Hi Team,
Please note - No Admin privilege to run query on _internal index
I want to calculate the amount of data ingested into splunk to evaluate licensing/disk space needs.
I have two queries which I ran for 24 hours and for 30 days and in both I got different outputs with alot of difference.
Query 1:
index=* | eval size=len(_raw) | eval gbsize=(size/1024/1024/1024) | stats sum(gbsize) by index
Query 2:
| dbinspect index=*|eval sizeOnDiskGB=(sizeOnDiskMB/1024) | stats sum(rawSize) AS rawTotal, sum(sizeOnDiskGB) AS diskTotalinGB by index|sort -diskTotalinGB
I see a difference of around 3-4 GB for some indexes and presume one of these queries or even both of these queries might not be correct.
Can anyone kindly suggest which one is the correct one to use. I can't use _internal as mentioned above.
Thanks in Advance!
Regards,
Abhishek Singh
In my testing, the first query more closely matches the result from the internal index. Of course, it does not work at all on metric indexes.
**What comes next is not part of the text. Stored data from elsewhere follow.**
# A search for spin spirals for CuBr2: CuBPbBr7

Its self-consistent runs, the preliminary ones and those for corrections included. Energies and band edges depend on the program, functional, cutoff and k-points. A gap that is reported also takes in k-points off these meshes. Identical rows are listed once. This build of our DFT code has its own zero of energy, so its totals and levels can't be compared with an earlier build's, and its gaps can differ too
| Program | Functional | Cutoff (eV) | Cell | Å³/atom | k-points | Energy (eV) | Band edges on its mesh (eV) | Pressure (GPa) | Largest force (eV/Å) |
| --- | --- | --- | --- | --- | --- | --- | --- | --- | --- |
| Our DFT code | r2scan+rvv10 (spin) | 500 | Cu4Br8 | 25.284 | 101 | −22.43584 | −7.5705 −6.7992 | −0.371 | 0.0528 |
| Our DFT code | r2scan+rvv10 (spin) | 500 | Cu2Br4 | 25.284 | 104 | −11.17280 | −7.3154 −6.9546 | −0.134 | 0.0040 |
| Our DFT code | r2scan+rvv10 (spin) | 500 | Cu2Br4 | 25.284 | 181 | −11.15827 | −7.3393 −6.9502 | −0.205 | 0.0201 |
| Our DFT code | r2scan+rvv10 (spin) | 500 | Cu2Br4 | 25.284 | 112 | −11.18989 | −7.2852 −6.8673 | −0.203 | 0.0127 |
| Our DFT code | r2scan+rvv10 (spin) | 500 | Cu2Br4 | 25.284 | 112 | −11.18866 | −7.2669 −6.9110 | −0.201 | 0.0174 |
| Our DFT code | r2scan+rvv10 (spin) | 500 | Cu4Br8 | 25.284 | 55 | −22.31676 | −7.3130 −6.9309 | −0.205 | 0.0205 |
| Our DFT code | r2scan+rvv10 (spin) | 500 | Cu4Br8 | 25.284 | 100 | −22.43480 | −7.5437 −6.8044 | −0.369 | 0.0550 |
| Our DFT code | r2scan+rvv10 (spin) | 500 | Cu4Br8 | 25.284 | 55 | −22.34102 | −7.3075 −6.9884 | −0.124 | 0.0048 |
| Our DFT code | r2scan+rvv10 (spin) | 500 | Cu4Br8 | 25.284 | 101 | −22.43325 | −7.5283 −6.8189 | −0.367 | 0.0539 |
| Our DFT code | r2scan+rvv10 (spin) | 500 | Cu4Br8 | 25.284 | 91 | −22.43247 | −7.5091 −6.7970 | −0.366 | 0.0538 |
| Our DFT code | r2scan+rvv10 (spin) | 500 | Cu4Br8 | 25.284 | 101 | −22.34347 | −7.2633 −6.9995 | −0.124 | 0.0049 |
| Our DFT code | r2scan+rvv10 (spin) | 500 | Cu2Br4 | 25.284 | 104 | −11.17174 | −7.2570 −6.9659 | −0.124 | 0.0049 |
| Our DFT code | r2scan+rvv10 (spin) | 500 | Cu2Br4 | 25.284 | 181 | −11.17173 | −7.2633 −6.9946 | −0.124 | 0.0049 |
| Our DFT code | r2scan+rvv10 (spin) | 500 | Cu2Br4 | 25.284 | 112 | −11.17173 | −7.2559 −6.9912 | −0.124 | 0.0049 |
| Our DFT code | r2scan+rvv10 (spin) | 500 | Cu4Br8 | 25.284 | 55 | −22.34347 | −7.2559 −6.9961 | −0.124 | 0.0049 |
| Our DFT code | r2scan+rvv10 (spin) | 500 | Cu4Br8 | 25.284 | 100 | −22.34347 | −7.2746 −6.9914 | −0.124 | 0.0049 |
| Our DFT code | r2scan+rvv10 (spin) | 500 | Cu4Br8 | 25.284 | 55 | −22.34347 | −7.2585 −7.0006 | −0.124 | 0.0049 |
| Our DFT code | r2scan+rvv10 (spin) | 500 | Cu4Br8 | 25.284 | 101 | −22.34347 | −7.2633 −6.9957 | −0.124 | 0.0049 |
| Our DFT code | r2scan+rvv10 (spin) | 500 | Cu4Br8 | 25.284 | 91 | −22.34347 | −7.2633 −6.9946 | −0.124 | 0.0049 |
| Our DFT code | r2scan+rvv10 (spin) | 500 | Cu3Br6 | 25.284 | 77 | −16.78130 | −7.3517 −6.9504 | −0.275 | 0.0284 |
| Our DFT code | r2scan+rvv10 (spin) | 500 | Cu4Br8 | 25.284 | 91 | −22.43592 | −7.5703 −6.7931 | −0.372 | 0.0529 |
| Our DFT code | r2scan+rvv10 (spin) | 500 | Cu2Br4 | 25.284 | 196 | −11.14795 | −7.3295 −7.0428 | −0.163 | 0.0103 |
| Our DFT code | r2scan+rvv10 (spin) | 500 | Cu4Br8 | 25.284 | 98 | −22.43584 | −7.5746 −6.7978 | −0.371 | 0.0527 |
| Our DFT code | r2scan+rvv10 (spin) | 500 | Cu4Br8 | 25.284 | 56 | −22.37895 | −7.2862 −6.8853 | −0.202 | 0.0171 |
| Our DFT code | r2scan+rvv10 (spin) | 500 | Cu4Br8 | 25.284 | 114 | −22.44943 | −7.5720 −6.7570 | −0.399 | 0.0486 |
| Our DFT code | r2scan+rvv10 (spin) | 500 | Cu4Br8 | 25.284 | 113 | −22.43585 | −7.5752 −6.7986 | −0.371 | 0.0528 |
| Our DFT code | r2scan+rvv10 (spin) | 500 | Cu8Br16 | 25.284 | 40 | −44.83911 | −7.4915 −6.8522 | −0.338 | 0.0492 |
| Our DFT code | r2scan+rvv10 (spin) | 500 | Cu4Br8 | 25.284 | 98 | −22.43584 | −7.5749 −6.7978 | −0.371 | 0.0528 |
| Our DFT code | r2scan+rvv10 (spin) | 500 | Cu4Br8 | 25.284 | 121 | −22.41966 | −7.4982 −6.8497 | −0.338 | 0.0489 |
| Our DFT code | r2scan+rvv10 (spin) | 500 | Cu4Br8 | 25.284 | 121 | −22.43584 | −7.5622 −6.7993 | −0.371 | 0.0528 |
| Our DFT code | r2scan+rvv10 (non-collinear) | 500 | Cu4Br8 | 25.284 | 114 | −22.44972 | −7.5137 −6.7789 |  |  |
| Our DFT code | r2scan+rvv10 (spin) | 500 | Cu8Br16 | 25.284 | 33 | −44.89890 | −7.5612 −6.7594 | −0.399 | 0.0489 |
| Our DFT code | r2scan+rvv10 (non-collinear) | 500 | Cu3Br6 | 25.284 | 77 | −16.78309 | −7.3687 −6.9549 |  |  |
| Our DFT code | r2scan+rvv10 (spin) | 500 | Cu3Br6 | 25.284 | 162 | −16.79765 | −7.4396 −6.8394 | −0.321 | 0.0335 |
| Our DFT code | r2scan+rvv10 (spin) | 500 | Cu4Br8 | 25.284 | 122 | −22.43585 | −7.5687 −6.7985 | −0.371 | 0.0528 |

Query1 is more useful for your licensing needs since it shows you the amount of data being ingested
Query2 is more useful for disk space forecast since this calculates the disk utilized after replication and field extractions are done.
Thank you @arjunpkishore5 !
I used these two queries :
|eventcount summarize=false index=* report_size=true | eval GB=(size_bytes/1024)/(1024*1024) | stats sum(GB) as total by index|sort -total
And
| tstats earliest(_indextime) AS indexing_time where index=* OR index=_* by index|convert ctime(indexing_time) timeformat="%m/%d/%Y"
The first query gave me all the disk space event logs would take (without a replication factor). I checked and found out that the replication factor is 3.
Multiplied the values with 3 and got the total disk space required by each index (With replication).
Now, I took the second query and got the total number of days from which the first indexing happened for an indexer.
I got the total number of days for which indexers are being used by by substracting with current date.
Now, I took the average disk required by dividing the two outputs and estimated the disk spaces for the next 3months, 6 months, 9 months and 12 months.
Hope the way I took is ok.
Regards,
Abhishek Singh
In my testing, the first query more closely matches the result from the internal index. Of course, it does not work at all on metric indexes.
Thanks @richgalloway !
I asked a guy to check the cloud monitoring app and it seems that the Query 1 is closer to the ingested volume of data that is shown in the app.
I have a follow up question. If I need to calculate how much disk space will be required at server level, what all factors do I need to check. I believe that there is something as a multiplication factor(for replication of data) which determines the space taken by the data. What all other factors do I need to take care before coming to a conclusion?